In the text on computing a t statistic for snow data, what assumption about the two samples does the docstring of the function t_stat state?

_GIVEN TEXT_.

•••

Now let’s plug in our values and see what we get:
mean_diff = snow_mean_2000_19 - snow_mean_1900_19
snow_var_1900 = snow_1900_19.var(ddof=1)
snow_var_2000 = snow_2000_19.var(ddof=1)
pooled_var = 0.5 * (snow_var_1900 + snow_var_2000)
num_1900 = len(snow_1900_19)
num_2000 = len(snow_2000_19)
t_snow_1900_v_2000 = mean_diff / np.sqrt(2 * pooled_var / num_1900)
print(t_snow_1900_v_2000.values)
0.7428996579337688
def t_stat(sam_mean1, sam_mean2, sam_var1, sam_var2, num_obs):
"""t statistic assuming equal number of obs in the two samples."""
numer = sam_mean1 - sam_mean2
denom = np.sqrt((sam_var1 + sam_var2) / num_obs)
return numer / denom
t_1900_v_2000 = t_stat(snow_mean_2000_19, snow_mean_1900_19, snow_var_1900, snow_var_2000, num_1900)
t_1900_v_2000
<xarray.DataArray ()> array(0.74289966)
Now we’ll determine the corresponding \(p\) value:
import matplotlib.pyplot as plt
import numpy as np
from scipy.stats import t
# Parameters
df = 10 # Degrees of freedom
t_value = 2.5 # Specific t-value for illustration
# Generate data
x = np.linspace(-5, 5, 1000)
y_cdf = t.cdf(x, df)
# Compute p-value at given t-value
p_value = 2 * (1 - t.cdf(np.abs(t_value), df))
# Plotting
fig, ax = plt.subplots()
ax.plot(x, y_cdf, label='t-distribution CDF')
ax.axvline(t_value, color='r', linestyle='--', label=f't-value = {t_value}')
ax.axhline(1 - p_value / 2, color='g', linestyle='--', label=f'p-value = {p_value:.4f}')
# Annotations
ax.text(t_value + 0.2, 0.2, f'p-value = {p_value:.4f}', color='g')
# Labels and Title
ax.set_xlabel('t')
ax.set_ylabel('CDF(t)')
ax.legend()
plt.show()
2 * (1 - scipy.stats.t.cdf((t_1900_v_2000), 38))

•••

_EXTRACTED ENTRIES_.
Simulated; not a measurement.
{"formula": "YOF", "space_group": "F-43m", "property": "phonon spectrum", "method": {"name": "harmonic phonons by finite displacements in r²SCAN", "program": "The DFT code for the forces and phonopy 4.13 for the interpolation, with our own scripts for the force constants and sums", "known_error": "In our tests of r²SCAN on insulators without moments, the highest optical frequency at Γ, without any longitudinal shift, was typically 1.3% from the measured one (91 crystals) and the entropy at 298 K 1.2% (62), with nine in ten within about 6 and 4%, but one soft polar mode was 30% too low."}, "notes": ["The force constants are from frozen waves at 16 distinct wavevectors, on a superlattice that is at least 22 Å across.", "The LO–TO splitting is from Born charges and ε∞ found by perturbation theory with r²SCAN.", "The optical frequencies at Γ are without the shift of the longitudinal modes.", "The sums over the modes are given whether or not the crystal survives to each temperature, and leave out anharmonicity and thermal expansion.", "An instability between the calculated wavevectors could be missed, as could a weak one to a uniform strain.", "The Debye temperature is that of a Debye spectrum with the same mean frequency, and can lie far from the usual one, which rests on the sound waves.", "The dispersion's lines are in the reciprocal axes of the conventional cell, and run from Γ up to the wave that doubles the primitive cell. A point with * is interpolated, which is least sure for the lowest branches, and can make a real mode imaginary. At ζ = 0 the longitudinal modes have their shift for that direction.", "The remaining notes are on the crystal's structure and ground state.", "The gap in r²SCAN is typically 20 to 30% too narrow, by our tests."], "values": {"has_imaginary_modes": false, "highest_frequency_cm-1": 564, "optical_frequencies_at_gamma_cm-1": [268, 268, 268, 434, 434, 434], "highest_longitudinal_frequency_at_gamma_cm-1": 564, "frequencies_at_zone_boundary_cm-1": {"L": [129, 129, 249, 332, 332, 377, 382, 382, 491], "X": [150, 150, 185, 258, 258, 293, 426, 426, 533]}, "dispersion_cm-1": {"(ζ, 0, 0)": {"ζ = 0": [0, 0, 0, 268, 268, 413, 434, 434, 564], "ζ = 1/4*": [51, 51, 114, 267, 267, 395, 433, 433, 559], "ζ = 1/2*": [98, 98, 209, 262, 262, 338, 432, 432, 549], "ζ = 3/4*": [135, 135, 246, 259, 259, 272, 428, 428, 538], "ζ = 1": [150, 150, 185, 258, 258, 293, 426, 426, 533]}, "(ζ, ζ, 0)": {"ζ = 0": [0, 0, 0, 268, 268, 413, 434, 434, 564], "ζ = 1/4*": [77, 88, 141, 266, 293, 392, 415, 435, 546], "ζ = 1/2*": [132, 159, 211, 264, 336, 344, 371, 444, 509], "ζ = 3/4*": [148, 183, 209, 260, 287, 290, 408, 437, 517], "ζ = 1": [150, 150, 185, 258, 258, 293, 426, 426, 533]}, "(ζ, ζ, ζ)": {"ζ = 0": [0, 0, 0, 268, 268, 413, 434, 434, 564], "ζ = 1/8*": [54, 54, 89, 274, 274, 408, 429, 429, 556], "ζ = 1/4*": [97, 97, 169, 291, 291, 391, 416, 416, 535], "ζ = 3/8*": [121, 121, 228, 316, 316, 380, 395, 395, 506], "ζ = 1/2": [129, 129, 249, 332, 332, 377, 382, 382, 491]}}, "density_of_states": {"bin_width_cm-1": 40, "percent_of_modes": [0, 1, 4, 13, 6, 9, 14, 11, 7, 7, 14, 3, 6, 5, 0]}, "mean_frequency_cm-1": 304, "mean_frequency_by_element_cm-1": {"Y": 190, "O": 392, "F": 332}, "debye_temperature_of_the_mean_frequency_K": 584, "widest_gap_cm-1": 37, "branch_groups": [{"branches": 8, "range_cm-1": [0, 454], "kinetic_energy_percent": {"Y": 37, "F": 35, "O": 28}}, {"branches": 1, "range_cm-1": [491, 564], "kinetic_energy_percent": {"O": 72, "F": 21}}], "zero_point_energy_meV_per_atom": 56.6, "vibrational_free_energy_meV_per_atom": {"50 K": 57, "100 K": 55, "200 K": 47, "298 K": 30, "600 K": -61, "1000 K": -238}, "vibrational_entropy_J_per_K_mol_atoms": {"50 K": 0.8, "100 K": 4.1, "200 K": 12.8, "298 K": 20.3, "600 K": 36.0, "1000 K": 48.3}, "isochoric_heat_capacity_J_per_K_mol_atoms": {"50 K": 2.2, "100 K": 8.2, "200 K": 16.8, "298 K": 20.6, "600 K": 23.7, "1000 K": 24.5}, "isochoric_specific_heat_at_298_K_J_per_g_K": 0.498, "mean_on_site_force_constant_N_per_m": {"Y": 224, "O": 155, "F": 133}, "rms_displacement_along_one_axis_at_298_K_Å": {"Y": 0.063, "O": 0.075, "F": 0.078}, "rms_displacement_along_one_axis_at_0_K_Å": {"Y": 0.034, "O": 0.055, "F": 0.055}}, "structure": {"cell": {"a": 5.382}, "sites": [["Y", "4a", 0, 0, 0], ["O", "4c", 0.25, 0.25, 0.25], ["F", "4d", 0.75, 0.75, 0.75]], "relaxed_in": "r²SCAN", "starting_structure": "a calculated one from the Materials Project"}, "ground_state": {"method": "r²SCAN", "program": "dft", "energy_above_hull_meV_per_atom": 47, "magnetic_order": "none"}, "notes_on_the_results": {"notes": ["The zone's boundary is listed only where a wave doubles the cell. The softest mode there has 94% of its kinetic energy on Y, and moves the atoms mostly across the wavevector. Y moves furthest.", "The remaining notes are on the crystal's structure and ground state.", "The crystal lies 47 meV per atom above another structure of this formula, a measured one (COD 2106385) in space group R-3m."]}, "run_times": {"this_property": ["r²SCAN single point, 69 runs: from 7 s (3 atoms, 6×6×6 k-mesh) to 22 s (18 atoms, 36 k-points) on 4 vCPUs (AMD EPYC), summing to 20 min.", "r²SCAN DFPT permittivity and Born charges with their ground state (3 atoms, 6×6×6 k-mesh, further k-points of its own for the field's response): 7 s on 4 vCPUs (AMD EPYC).", "phonopy, phonon spectrum and thermal properties from given force constants (3 atoms): 2 s on 4 vCPUs (Intel Xeon).", "phonopy, phonon density of states from given force constants (3 atoms): 3 s on 4 vCPUs (Intel Xeon).", "phonopy, phonon dispersion from given force constants (3 atoms): 2 s on 4 vCPUs (Intel Xeon).", "Together these used 80 vCPU-minutes."]}}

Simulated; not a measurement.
{"formula": "Ta2Pt9In", "space_group": "P4/mmm", "property": "optical response and colour of a metal", "method": {"name": "r²SCAN", "program": "dft", "known_error": "In our tests on 21 metals, its reflectance near 633 nm missed the measured one by 4 percentage points in the median, but by 19 to 28 in copper, TiN and AuAl₂, and in an earlier test by 38 in VN."}, "notes": ["The spectrum is that of independent particles, without local fields or spin–orbit coupling. The free electrons' damping isn't calculated, but taken as 0.1 eV. The transitions between bands are smeared by 0.1 eV, and their lifetimes, which would smooth peaks and dips, are left out.", "A reflectance is a flat surface's at normal incidence, and the colour is that of its mirror reflection in daylight. They and ε are means over polarisations. The film is free-standing and has that mean ε, and the sunlight is AM1.5G. The sphere is far smaller than the wavelength, and a value for a range is a mean over photon energy. The dip is the lowest clear local minimum from 390 to 750 nm, and its place is only rough.", "The lowest plasmon is taken as the first energy at which ε₁ rises through zero with an ε₂ under 2, or under 5 if that zero is sharp."], "structure": {"cell": {"a": 3.981, "c": 12.001}, "sites": [["Ta", "2g", 0, 0, 0.3299], ["Pt", "1c", 0.5, 0.5, 0], ["Pt", "2e", 0, 0.5, 0.5], ["Pt", "2h", 0.5, 0.5, 0.3378], ["Pt", "4i", 0, 0.5, 0.1765], ["In", "1a", 0, 0, 0]], "relaxed_in": "r²SCAN", "starting_structure": "a calculated one from the Alexandria database"}, "values": {"unscreened_plasma_energy_of_free_electrons_eV": 2.33, "least_unscreened_plasma_energy_over_polarisations_eV": 1.82, "polarisation_of_plasmon_and_onset": "across c", "lowest_plasmon_eV": null, "interband_onset_eV": null, "reflectance_percent": {"450 nm": 60, "550 nm": 58, "633 nm": 55, "650 nm": 54}, "permittivity_at_633_nm": {"ε1": 20, "ε2": 29}, "dip_in_reflectance": {"wavelength_nm": 730, "reflectance_percent": 52}, "interband_ε2": {"0.5 eV": 22, "0.75 eV": 21, "1 eV": 25, "1.25 eV": 39, "1.5 eV": 34, "2 eV": 30, "3 eV": 28, "5 eV": 8.5}, "colour_CIELAB": {"L*": 81, "a*": -1, "b*": -2, "C*": 3}, "sunlight_absorbed_by_an_opaque_piece_percent": 43, "daylight_through_a_10_nm_film_percent": 12, "width_of_hyperbolic_range_eV": 0.0, "absorption_of_a_small_sphere_in_water_um2_per_um3": {"400 to 700 nm": 7.1, "700 to 1350 nm": 2.8}, "mean_interband_ε2_from_800_to_2500_nm": 29}, "ground_state": {"method": "r²SCAN", "program": "dft", "energy_above_hull_meV_per_atom": 53, "magnetic_order": "none"}, "notes_on_the_results": {"notes": ["The free electrons' plasma energy is 2.33 eV (2.5 across c and 1.8 along c). The plasmon is given for light polarised across c, where the crystal conducts best. That polarisation's ε₁ first rises through zero at 0.42 eV, but with an ε₂ of 31 that is too damped to count as a plasmon. That polarisation has no plasmon up to 24 eV.", "Up to 8 eV, the mean ε₂ of the transitions between bands has local peaks of 41 at 1.3 eV and 35 at 2.4 eV. For light polarised across c, the ε₂ of the transitions between bands is already over 1 at 0.3 eV, the lowest energy that is looked at, so no onset is given.", "The absorption of a small sphere of it in water has no strong, clear peak between 0.5 and 5 eV, but rises to 63 μm² per μm³ by 5 eV. The sphere's plasmon needs ε₁ near −3.5 and a small ε₂.", "From 2.60 eV to 3.05 eV, ε₁ is negative for one polarisation and positive for another, and that is the widest of several such stretches. But to count as hyperbolic it has to be larger in size than ε₂ in both, and no such range is 0.05 eV wide. Within that stretch it comes nearest at 2.91 eV, where ε is −3.1 + 29i across c and 3.6 + 32i along c."]}, "run_times": {"this_property": ["r²SCAN single point with independent-particle optics (12 atoms, 324 k-points, 162-point k-mesh for the optics, 215 bands, k·p interpolation between the k-points): 2.1 min on 4 vCPUs (AMD EPYC)."]}}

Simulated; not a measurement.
{"formula": "InTaSe4", "space_group": "C2/m", "property": "orbital make-up of the electronic states", "method": {"name": "r²SCAN+rVV10, with Löwdin's projections of the states", "program": "our DFT code", "known_error": "In our tests on 61 crystals, our DFT code and VASP agreed within 0.05 eV on a centre and 1 point on a share nine times in ten, but another choice of orbitals often changes a share by 10 to 60% of itself, and typically moves a centre by 0.1 eV, or by 0.3 for an early metal's d and 0.7 for a metal's p."}, "notes": ["Our DFT code projects the states on free atoms' orbitals, made orthogonal by Löwdin's method, and our own script averages over energy, so counts and shares are approximate.", "A shell's centre is the mean energy of the middle 80% of its filled states, over all its element's atoms, and its marks are the means around their 10% and 90% points. Its count includes its share of the bonds, so a formally empty shell has one too.", "Energies are from the Fermi level, and states are counted down to −17 eV. A shell may have gaps between its marks, so its centre is a mean and needn't be a level. Weight in a distant band can pull a mark far out, and the centre too.", "Densities of states are of both spins, and are converged to about 5%, except beside narrow peaks and in dips. Those at the Fermi level are averaged over about 0.1 eV, so beside a steep edge they take in its tail.", "The rest of the states lies in shells that aren't named, such as most elements' outer s, or in no orbital, as between the atoms. Most metals' empty p shells aren't projected on, so their neighbours' counts and shares take in part of that weight.", "These states are calculated without spin–orbit coupling, which would split In 5p, Se 4p and Ta 5d."], "caution": "The crystal's structure or ground state is in some doubt; see the notes after the results.", "values": {"filled_shells": {"In 5s": {"electrons_per_atom": 1.0, "centre_eV": -6.28, "lower_mark_eV": -13.0, "upper_mark_eV": -2.9}, "In 5p": {"electrons_per_atom": 1.6, "centre_eV": null, "lower_mark_eV": null, "upper_mark_eV": -1.8}, "Ta 5d": {"electrons_per_atom": 3.5, "centre_eV": null, "lower_mark_eV": null, "upper_mark_eV": -1.4}, "Se 4p": {"electrons_per_atom": 4.4, "centre_eV": -2.72, "lower_mark_eV": -5.0, "upper_mark_eV": -0.8}}, "states_at_the_fermi_level_per_eV_per_atom": 0.034, "mean_states_per_eV_per_atom_in_ranges_from_the_fermi_level": {"−1.5 to 0 eV": 0.59, "−0.3 to 0 eV": 0.1, "0 to 0.3 eV": 0.11, "0 to 1.5 eV": 0.43}, "shares_at_the_fermi_level_percent": {"Se 4p": 57, "Ta 5d": 38, "the rest": 4}, "states_at_the_fermi_level_per_eV_per_atom_of_its_element": {"In 5s": 0.001, "In 5p": 0.001, "Ta 5d": 0.077, "Se 4p": 0.028}}, "structure": {"cell": {"a": 13.752, "b": 3.683, "c": 6.731, "beta": 118.26}, "sites": [["In", "2a", 0, 0, 0], ["Ta", "2d", 0, 0.5, 0.5], ["Se", "4i", 0.129, 0, 0.4858], ["Se", "4i", 0.3765, 0, 0.0627]], "relaxed_in": "r²SCAN+rVV10", "starting_structure": "a calculated one from the Alexandria database"}, "ground_state": {"method": "r²SCAN+rVV10", "program": "our DFT code", "energy_above_hull_meV_per_atom": 74, "magnetic_order": "none"}, "notes_on_the_results": {"notes": ["Part of In 5p lies far down, among the s bands, which pull its lower mark down to −13.3 eV, and can pull its centre too, which comes out at −6.56 eV, so neither is given as a value.", "Part of Ta 5d lies far down, among the s bands, which pull its lower mark down to −9.4 eV, and can pull its centre too, which comes out at −3.53 eV, so neither is given as a value.", "Within 1.5 eV of the Fermi level the density of states, per eV and atom and averaged over about 0.1 eV, is highest (1.02) at −1.40 eV. Within 1.5 eV of the Fermi level it is lowest (0.030) at +0.05 eV.", "The remaining notes are on the crystal's structure and ground state.", "The ground state's bands, in r²SCAN+rVV10, touch or overlap only slightly, and that functional can close a real gap."]}, "run_times": {"this_property": ["Our DFT code, r²SCAN+rVV10 single point with density of states (6 atoms, 600 k-points, 3,971-point k-mesh for the density of states): 67 s on 16 vCPUs (Intel Xeon)."]}}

•••

_WRITTEN ANSWER_. An equal number of obs in the two samples.